Check each statement against the summary of "Neural Networks for Machine Learning" below. Answer yes or no for each one, and quote the exact words of the summary that decide it.
1. The summary calls dropout a useful way to regularize the net.
2. In dropout, the same hidden units are removed once for the whole training set.
3. Dropout makes hidden units rely more on other hidden units.

READING PASSAGE |
# # #
# Summary of “Neural Networks for Machine Learning by Geoffrey Hinton”

• Activation function
• Logistic neurons
• $y=\frac{1}{1+e^{-z}}$
• $\frac{dy}{dz}=y(1-y)$
• The softmax function
• General tricks
• Dropout (See more at https://arxiv.org/abs/1207.0580)
• A useful way to regularize the net.
• Details: randomly remove some hidden units in a layer for each training example
• Advantage: It stops hidden units from relying too much on other hidden units
• Tricks to speed up the learning procedure (See more at http://ruder.io/optimizing-gradient-descent/)
# # #
EXERCISE DATA |

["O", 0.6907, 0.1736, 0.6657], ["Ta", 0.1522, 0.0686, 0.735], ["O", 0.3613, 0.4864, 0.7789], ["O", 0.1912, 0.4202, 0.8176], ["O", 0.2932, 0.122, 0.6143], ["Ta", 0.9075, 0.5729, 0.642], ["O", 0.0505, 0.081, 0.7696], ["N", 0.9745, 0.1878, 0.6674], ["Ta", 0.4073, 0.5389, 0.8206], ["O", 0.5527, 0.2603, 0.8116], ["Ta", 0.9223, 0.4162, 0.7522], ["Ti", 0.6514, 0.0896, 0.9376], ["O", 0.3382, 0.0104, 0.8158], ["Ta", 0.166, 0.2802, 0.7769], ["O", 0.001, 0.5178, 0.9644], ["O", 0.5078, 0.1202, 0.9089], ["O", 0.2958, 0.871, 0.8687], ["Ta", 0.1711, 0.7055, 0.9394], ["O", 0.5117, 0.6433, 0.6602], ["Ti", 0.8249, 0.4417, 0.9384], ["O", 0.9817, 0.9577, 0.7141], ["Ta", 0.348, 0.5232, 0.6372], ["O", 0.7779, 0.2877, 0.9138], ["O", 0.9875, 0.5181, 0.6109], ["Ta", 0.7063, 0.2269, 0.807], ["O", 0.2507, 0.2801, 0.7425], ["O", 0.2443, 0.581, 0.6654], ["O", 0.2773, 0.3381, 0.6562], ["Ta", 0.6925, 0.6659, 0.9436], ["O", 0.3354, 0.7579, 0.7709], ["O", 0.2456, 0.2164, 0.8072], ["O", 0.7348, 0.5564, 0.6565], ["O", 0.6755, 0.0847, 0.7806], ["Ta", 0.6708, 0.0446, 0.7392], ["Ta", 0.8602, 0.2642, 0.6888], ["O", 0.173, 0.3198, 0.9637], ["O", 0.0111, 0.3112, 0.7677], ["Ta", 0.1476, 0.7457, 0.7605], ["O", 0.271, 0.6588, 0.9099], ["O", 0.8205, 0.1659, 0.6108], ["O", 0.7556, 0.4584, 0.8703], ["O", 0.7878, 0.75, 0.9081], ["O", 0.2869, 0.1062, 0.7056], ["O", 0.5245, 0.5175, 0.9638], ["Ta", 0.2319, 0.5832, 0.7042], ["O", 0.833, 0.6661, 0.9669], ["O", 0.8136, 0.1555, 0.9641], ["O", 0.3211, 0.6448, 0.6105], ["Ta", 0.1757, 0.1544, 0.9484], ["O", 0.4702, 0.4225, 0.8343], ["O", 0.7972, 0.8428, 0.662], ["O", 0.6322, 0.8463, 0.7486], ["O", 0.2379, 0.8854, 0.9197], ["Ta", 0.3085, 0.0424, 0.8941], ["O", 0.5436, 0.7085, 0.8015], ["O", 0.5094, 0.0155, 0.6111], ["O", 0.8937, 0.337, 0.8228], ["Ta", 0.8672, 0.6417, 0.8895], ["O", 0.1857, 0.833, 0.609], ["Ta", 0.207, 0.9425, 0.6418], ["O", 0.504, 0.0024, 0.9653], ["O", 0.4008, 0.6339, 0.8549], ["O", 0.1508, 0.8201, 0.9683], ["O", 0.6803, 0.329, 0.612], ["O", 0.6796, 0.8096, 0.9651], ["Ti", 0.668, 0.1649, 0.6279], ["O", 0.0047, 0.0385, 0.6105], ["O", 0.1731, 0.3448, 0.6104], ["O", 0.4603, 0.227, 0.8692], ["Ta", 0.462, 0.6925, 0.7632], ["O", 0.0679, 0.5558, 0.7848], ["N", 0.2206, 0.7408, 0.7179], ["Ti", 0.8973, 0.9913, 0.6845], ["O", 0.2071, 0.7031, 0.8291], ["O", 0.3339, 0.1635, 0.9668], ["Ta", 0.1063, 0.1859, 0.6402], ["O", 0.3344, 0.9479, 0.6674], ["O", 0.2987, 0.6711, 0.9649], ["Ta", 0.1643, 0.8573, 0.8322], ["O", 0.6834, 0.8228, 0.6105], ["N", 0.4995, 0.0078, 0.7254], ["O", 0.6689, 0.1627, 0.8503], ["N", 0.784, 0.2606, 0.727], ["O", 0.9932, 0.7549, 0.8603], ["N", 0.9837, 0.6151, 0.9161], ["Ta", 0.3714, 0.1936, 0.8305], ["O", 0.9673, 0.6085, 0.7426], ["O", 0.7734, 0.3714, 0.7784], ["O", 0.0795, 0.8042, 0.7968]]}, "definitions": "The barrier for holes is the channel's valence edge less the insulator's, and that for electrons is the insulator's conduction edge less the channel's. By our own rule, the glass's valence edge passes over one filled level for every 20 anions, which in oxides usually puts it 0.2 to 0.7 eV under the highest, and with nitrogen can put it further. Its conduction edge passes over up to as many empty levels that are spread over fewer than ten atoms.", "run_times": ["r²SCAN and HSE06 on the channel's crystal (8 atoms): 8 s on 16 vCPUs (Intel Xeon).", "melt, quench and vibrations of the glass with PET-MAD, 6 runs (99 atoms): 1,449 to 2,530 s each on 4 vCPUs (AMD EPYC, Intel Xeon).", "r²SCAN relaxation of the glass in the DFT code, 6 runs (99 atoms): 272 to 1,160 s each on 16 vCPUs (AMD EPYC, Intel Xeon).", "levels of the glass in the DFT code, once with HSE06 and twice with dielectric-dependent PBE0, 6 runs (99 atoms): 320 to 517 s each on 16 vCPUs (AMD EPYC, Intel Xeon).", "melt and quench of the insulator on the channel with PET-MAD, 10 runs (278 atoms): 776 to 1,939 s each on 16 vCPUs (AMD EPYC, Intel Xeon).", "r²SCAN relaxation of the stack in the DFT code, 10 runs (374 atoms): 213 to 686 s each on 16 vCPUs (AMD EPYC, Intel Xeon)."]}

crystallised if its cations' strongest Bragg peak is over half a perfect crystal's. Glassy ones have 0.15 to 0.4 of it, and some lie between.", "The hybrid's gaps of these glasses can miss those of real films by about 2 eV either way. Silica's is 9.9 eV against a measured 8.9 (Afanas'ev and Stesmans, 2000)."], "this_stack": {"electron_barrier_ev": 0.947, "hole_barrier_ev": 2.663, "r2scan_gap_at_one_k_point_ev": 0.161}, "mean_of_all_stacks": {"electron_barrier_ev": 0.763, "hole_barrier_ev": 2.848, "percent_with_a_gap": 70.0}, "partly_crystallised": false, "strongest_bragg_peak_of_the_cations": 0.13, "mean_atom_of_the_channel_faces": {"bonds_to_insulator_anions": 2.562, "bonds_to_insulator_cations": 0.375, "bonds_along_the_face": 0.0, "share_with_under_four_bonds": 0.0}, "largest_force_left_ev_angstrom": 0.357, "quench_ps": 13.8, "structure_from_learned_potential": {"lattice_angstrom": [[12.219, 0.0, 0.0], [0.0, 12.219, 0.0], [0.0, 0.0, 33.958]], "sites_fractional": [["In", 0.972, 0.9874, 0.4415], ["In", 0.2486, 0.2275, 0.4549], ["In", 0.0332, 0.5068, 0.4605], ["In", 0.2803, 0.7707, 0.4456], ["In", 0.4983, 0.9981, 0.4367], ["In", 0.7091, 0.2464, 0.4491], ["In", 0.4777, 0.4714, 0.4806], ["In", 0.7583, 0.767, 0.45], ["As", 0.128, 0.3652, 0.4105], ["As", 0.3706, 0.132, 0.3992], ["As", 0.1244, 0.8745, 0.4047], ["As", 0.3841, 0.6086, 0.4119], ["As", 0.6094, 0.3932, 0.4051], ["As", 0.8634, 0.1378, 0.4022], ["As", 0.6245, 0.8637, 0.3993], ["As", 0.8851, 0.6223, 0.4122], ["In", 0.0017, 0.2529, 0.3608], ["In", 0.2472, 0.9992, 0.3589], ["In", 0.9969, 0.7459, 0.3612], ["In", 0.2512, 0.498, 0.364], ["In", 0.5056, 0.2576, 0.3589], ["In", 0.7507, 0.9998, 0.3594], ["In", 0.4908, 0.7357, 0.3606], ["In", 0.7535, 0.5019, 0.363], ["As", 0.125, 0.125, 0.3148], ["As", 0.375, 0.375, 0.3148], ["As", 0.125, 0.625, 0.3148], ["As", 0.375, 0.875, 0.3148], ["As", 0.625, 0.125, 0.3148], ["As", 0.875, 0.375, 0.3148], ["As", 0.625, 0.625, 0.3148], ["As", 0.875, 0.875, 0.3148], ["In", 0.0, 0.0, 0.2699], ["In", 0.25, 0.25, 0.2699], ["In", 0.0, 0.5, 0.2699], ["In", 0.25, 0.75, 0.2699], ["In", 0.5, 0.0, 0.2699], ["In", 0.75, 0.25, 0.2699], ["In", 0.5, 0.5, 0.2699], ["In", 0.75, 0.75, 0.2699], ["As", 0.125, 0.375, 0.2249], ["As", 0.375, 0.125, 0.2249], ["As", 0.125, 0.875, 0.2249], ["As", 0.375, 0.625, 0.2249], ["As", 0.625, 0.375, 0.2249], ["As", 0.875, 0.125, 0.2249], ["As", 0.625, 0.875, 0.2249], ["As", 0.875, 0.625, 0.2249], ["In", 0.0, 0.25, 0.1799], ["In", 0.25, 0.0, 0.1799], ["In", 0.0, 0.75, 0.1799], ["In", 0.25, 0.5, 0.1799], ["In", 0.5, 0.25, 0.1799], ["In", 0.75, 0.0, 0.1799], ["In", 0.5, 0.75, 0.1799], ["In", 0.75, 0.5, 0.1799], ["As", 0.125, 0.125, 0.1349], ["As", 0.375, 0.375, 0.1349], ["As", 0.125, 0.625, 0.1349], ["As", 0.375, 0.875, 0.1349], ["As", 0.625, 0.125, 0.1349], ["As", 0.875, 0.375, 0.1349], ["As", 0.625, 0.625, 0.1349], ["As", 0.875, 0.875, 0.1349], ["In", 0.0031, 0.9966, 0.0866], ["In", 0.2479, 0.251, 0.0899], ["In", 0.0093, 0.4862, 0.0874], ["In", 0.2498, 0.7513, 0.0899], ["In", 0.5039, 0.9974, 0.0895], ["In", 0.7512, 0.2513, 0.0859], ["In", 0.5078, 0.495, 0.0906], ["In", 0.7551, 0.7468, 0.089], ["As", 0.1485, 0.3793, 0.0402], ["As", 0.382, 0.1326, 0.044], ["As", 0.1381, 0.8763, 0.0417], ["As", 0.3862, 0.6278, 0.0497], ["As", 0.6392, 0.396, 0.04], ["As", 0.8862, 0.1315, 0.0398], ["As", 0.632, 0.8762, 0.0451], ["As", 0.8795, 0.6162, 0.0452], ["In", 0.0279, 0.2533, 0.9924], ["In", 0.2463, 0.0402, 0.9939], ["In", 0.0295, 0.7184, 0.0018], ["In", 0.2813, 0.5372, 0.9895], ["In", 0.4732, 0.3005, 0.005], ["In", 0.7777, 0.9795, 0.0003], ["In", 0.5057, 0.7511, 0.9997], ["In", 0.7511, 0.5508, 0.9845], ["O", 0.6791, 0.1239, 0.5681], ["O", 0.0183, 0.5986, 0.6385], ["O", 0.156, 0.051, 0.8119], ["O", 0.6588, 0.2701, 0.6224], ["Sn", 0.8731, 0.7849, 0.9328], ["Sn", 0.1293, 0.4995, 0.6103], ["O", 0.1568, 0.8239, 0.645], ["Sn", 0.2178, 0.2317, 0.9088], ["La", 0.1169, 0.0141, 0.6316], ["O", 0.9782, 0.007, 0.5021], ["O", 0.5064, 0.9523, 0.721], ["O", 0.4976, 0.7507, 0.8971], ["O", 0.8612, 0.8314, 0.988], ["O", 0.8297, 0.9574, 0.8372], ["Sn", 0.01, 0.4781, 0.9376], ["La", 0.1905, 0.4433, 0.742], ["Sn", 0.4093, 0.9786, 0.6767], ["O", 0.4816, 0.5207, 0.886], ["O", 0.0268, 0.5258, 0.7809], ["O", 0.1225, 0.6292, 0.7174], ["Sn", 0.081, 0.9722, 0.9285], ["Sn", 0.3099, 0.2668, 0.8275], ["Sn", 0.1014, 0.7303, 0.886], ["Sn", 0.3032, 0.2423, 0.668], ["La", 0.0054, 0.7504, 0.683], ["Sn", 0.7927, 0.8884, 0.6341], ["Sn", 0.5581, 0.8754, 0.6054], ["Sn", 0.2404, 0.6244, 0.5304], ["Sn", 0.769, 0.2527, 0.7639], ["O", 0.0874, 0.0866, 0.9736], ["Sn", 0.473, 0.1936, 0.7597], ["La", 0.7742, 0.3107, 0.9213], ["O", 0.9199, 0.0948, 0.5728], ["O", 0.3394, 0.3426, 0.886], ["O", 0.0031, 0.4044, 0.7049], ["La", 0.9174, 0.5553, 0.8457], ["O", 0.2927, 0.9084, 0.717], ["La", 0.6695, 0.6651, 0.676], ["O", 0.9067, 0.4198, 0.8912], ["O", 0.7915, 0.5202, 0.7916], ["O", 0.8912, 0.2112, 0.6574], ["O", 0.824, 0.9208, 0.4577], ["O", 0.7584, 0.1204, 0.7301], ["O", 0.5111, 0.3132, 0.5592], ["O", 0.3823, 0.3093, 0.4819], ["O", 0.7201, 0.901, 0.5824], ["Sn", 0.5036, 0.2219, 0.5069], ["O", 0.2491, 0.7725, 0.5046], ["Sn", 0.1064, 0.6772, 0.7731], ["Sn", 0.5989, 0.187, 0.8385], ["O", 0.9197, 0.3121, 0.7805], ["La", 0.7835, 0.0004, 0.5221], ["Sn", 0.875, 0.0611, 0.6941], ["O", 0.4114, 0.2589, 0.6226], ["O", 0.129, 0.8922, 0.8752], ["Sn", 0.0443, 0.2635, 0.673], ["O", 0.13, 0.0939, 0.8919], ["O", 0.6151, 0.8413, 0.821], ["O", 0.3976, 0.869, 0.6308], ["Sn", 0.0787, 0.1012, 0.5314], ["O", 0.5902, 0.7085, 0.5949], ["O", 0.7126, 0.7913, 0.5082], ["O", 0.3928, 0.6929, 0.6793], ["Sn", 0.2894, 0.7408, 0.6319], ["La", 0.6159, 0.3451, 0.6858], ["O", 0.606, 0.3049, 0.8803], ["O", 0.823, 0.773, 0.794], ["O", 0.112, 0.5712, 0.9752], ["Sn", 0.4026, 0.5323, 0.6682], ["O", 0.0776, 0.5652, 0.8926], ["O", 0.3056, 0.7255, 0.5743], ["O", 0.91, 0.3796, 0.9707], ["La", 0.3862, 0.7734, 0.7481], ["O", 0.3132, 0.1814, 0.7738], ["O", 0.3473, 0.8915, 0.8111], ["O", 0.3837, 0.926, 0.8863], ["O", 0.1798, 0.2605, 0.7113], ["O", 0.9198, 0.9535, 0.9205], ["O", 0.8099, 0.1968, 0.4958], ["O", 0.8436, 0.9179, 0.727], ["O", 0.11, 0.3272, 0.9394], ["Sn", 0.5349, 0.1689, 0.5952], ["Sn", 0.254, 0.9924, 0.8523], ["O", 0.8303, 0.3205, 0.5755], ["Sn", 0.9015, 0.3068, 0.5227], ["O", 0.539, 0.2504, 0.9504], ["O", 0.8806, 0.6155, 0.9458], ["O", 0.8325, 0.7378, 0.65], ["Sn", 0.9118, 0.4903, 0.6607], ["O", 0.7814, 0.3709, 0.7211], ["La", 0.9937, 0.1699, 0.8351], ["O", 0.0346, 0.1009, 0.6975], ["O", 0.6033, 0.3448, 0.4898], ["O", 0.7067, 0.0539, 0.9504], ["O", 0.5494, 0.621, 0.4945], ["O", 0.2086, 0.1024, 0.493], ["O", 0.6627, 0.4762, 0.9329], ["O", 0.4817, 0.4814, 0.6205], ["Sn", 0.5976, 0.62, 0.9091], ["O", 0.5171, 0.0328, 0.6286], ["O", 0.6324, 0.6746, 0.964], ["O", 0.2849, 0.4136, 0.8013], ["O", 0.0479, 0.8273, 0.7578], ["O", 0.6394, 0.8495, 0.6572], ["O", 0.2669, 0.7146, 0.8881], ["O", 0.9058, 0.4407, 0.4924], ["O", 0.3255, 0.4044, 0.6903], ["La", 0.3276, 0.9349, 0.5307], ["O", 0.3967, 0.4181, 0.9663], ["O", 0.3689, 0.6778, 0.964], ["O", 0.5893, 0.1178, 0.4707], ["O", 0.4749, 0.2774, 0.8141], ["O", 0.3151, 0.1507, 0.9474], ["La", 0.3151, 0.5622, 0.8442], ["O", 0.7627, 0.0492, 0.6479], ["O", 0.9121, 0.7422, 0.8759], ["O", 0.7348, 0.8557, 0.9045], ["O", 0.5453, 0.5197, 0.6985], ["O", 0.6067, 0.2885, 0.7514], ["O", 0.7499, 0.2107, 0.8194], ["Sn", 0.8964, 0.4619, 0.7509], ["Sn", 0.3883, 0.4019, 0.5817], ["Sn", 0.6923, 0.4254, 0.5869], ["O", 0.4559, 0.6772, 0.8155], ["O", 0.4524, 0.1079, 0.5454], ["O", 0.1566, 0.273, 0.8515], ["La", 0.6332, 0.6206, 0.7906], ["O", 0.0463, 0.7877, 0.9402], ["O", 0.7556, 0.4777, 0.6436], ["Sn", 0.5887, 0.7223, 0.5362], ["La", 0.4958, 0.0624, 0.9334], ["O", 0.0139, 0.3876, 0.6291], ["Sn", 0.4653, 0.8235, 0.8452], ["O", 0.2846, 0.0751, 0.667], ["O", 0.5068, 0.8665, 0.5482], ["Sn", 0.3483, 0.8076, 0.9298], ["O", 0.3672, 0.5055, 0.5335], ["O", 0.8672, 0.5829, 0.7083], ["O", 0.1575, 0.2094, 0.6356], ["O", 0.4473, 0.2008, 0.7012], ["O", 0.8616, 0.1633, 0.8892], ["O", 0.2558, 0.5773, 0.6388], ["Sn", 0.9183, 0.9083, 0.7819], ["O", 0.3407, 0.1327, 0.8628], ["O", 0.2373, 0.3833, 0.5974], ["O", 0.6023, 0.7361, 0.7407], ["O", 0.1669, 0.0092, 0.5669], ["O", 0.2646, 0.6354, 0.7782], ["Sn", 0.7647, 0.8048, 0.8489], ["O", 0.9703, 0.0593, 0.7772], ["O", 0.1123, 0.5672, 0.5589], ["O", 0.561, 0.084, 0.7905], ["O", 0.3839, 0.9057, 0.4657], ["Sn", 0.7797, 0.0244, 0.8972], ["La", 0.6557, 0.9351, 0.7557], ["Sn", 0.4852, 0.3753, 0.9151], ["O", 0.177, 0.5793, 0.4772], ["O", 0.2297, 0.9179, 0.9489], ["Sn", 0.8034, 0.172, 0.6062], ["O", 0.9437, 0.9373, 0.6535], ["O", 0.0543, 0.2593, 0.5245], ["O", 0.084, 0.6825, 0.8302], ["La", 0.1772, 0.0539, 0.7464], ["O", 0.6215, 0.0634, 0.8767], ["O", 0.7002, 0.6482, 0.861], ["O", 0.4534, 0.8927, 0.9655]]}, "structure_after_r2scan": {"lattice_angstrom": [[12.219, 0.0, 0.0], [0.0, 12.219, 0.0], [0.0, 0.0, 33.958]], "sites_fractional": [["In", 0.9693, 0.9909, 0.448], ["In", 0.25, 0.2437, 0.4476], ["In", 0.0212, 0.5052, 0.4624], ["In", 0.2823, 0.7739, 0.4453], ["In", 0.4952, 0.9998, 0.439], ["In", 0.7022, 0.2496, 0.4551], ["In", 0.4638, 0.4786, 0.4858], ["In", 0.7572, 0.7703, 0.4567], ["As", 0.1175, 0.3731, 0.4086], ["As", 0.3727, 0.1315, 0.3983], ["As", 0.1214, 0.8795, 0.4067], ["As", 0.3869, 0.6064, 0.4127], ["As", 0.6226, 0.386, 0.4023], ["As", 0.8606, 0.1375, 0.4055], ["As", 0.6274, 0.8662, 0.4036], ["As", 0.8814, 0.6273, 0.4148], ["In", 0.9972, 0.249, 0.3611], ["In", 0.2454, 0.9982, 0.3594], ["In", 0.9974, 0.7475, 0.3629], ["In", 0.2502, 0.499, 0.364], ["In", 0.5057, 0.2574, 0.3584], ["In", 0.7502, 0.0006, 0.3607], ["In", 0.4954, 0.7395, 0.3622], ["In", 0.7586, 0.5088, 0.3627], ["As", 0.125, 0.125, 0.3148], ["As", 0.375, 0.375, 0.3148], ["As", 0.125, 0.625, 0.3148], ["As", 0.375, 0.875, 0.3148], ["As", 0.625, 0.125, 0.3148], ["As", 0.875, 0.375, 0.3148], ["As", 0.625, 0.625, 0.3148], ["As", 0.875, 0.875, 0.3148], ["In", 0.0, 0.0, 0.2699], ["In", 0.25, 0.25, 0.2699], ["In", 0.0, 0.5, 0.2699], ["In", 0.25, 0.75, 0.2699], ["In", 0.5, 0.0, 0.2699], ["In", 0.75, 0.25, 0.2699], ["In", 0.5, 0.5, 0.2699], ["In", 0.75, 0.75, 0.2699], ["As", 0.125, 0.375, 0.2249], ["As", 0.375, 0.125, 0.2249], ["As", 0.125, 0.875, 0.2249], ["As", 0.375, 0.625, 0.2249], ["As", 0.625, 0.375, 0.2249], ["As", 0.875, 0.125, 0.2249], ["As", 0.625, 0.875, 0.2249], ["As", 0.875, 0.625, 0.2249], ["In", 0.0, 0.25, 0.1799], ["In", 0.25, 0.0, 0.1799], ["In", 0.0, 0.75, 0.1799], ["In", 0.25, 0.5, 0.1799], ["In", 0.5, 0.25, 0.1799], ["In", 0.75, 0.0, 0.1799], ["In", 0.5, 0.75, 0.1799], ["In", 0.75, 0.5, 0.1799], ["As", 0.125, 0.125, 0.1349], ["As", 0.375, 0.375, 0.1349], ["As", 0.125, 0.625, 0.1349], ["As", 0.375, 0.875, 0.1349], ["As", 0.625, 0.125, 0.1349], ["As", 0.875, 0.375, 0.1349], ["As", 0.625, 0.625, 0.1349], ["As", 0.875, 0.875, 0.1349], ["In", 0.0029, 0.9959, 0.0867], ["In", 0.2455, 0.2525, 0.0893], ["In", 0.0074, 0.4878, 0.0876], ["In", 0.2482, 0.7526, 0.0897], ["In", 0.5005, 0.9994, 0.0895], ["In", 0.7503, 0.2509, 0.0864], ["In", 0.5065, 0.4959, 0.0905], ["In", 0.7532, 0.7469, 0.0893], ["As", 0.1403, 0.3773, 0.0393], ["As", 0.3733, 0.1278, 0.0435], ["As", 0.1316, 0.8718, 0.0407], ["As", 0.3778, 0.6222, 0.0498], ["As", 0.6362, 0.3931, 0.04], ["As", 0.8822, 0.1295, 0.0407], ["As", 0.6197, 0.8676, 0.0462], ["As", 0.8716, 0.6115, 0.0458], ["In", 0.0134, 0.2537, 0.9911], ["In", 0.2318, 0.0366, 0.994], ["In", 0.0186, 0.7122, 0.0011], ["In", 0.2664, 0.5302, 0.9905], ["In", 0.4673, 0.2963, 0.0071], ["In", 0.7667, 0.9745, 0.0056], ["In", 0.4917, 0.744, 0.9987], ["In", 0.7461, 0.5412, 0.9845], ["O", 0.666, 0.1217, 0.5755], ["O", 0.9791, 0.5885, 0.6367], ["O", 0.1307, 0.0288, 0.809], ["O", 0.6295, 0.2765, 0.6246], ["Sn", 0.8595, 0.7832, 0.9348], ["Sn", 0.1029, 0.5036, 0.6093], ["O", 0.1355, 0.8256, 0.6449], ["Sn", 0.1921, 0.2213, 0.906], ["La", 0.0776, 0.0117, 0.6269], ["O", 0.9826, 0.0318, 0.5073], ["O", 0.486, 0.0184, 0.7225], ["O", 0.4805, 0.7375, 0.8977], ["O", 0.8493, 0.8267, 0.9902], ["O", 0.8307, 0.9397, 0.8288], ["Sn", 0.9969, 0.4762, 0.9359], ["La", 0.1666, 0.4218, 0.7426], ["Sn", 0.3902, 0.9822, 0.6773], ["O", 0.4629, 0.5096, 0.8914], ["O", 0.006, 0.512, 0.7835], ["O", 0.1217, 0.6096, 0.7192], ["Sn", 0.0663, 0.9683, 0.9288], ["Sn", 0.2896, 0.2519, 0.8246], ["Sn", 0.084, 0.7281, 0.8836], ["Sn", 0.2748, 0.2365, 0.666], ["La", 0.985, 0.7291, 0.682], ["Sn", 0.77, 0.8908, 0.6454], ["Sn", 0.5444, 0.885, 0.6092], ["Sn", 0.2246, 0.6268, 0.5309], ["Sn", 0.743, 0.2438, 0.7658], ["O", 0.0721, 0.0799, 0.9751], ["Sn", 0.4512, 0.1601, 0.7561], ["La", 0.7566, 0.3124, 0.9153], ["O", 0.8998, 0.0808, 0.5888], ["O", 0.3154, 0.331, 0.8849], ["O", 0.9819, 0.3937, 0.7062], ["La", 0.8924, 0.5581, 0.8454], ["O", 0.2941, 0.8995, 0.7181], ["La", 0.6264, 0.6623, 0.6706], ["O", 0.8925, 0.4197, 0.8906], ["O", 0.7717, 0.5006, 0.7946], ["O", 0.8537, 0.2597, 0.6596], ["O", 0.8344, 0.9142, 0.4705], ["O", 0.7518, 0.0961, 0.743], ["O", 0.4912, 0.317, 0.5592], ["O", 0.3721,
# # #
EXERCISE SOLUTION |
1. Yes: "A useful way to regularize the net."
2. No: "randomly remove some hidden units in a layer for each training example"
3. No: "It stops hidden units from relying too much on other hidden units"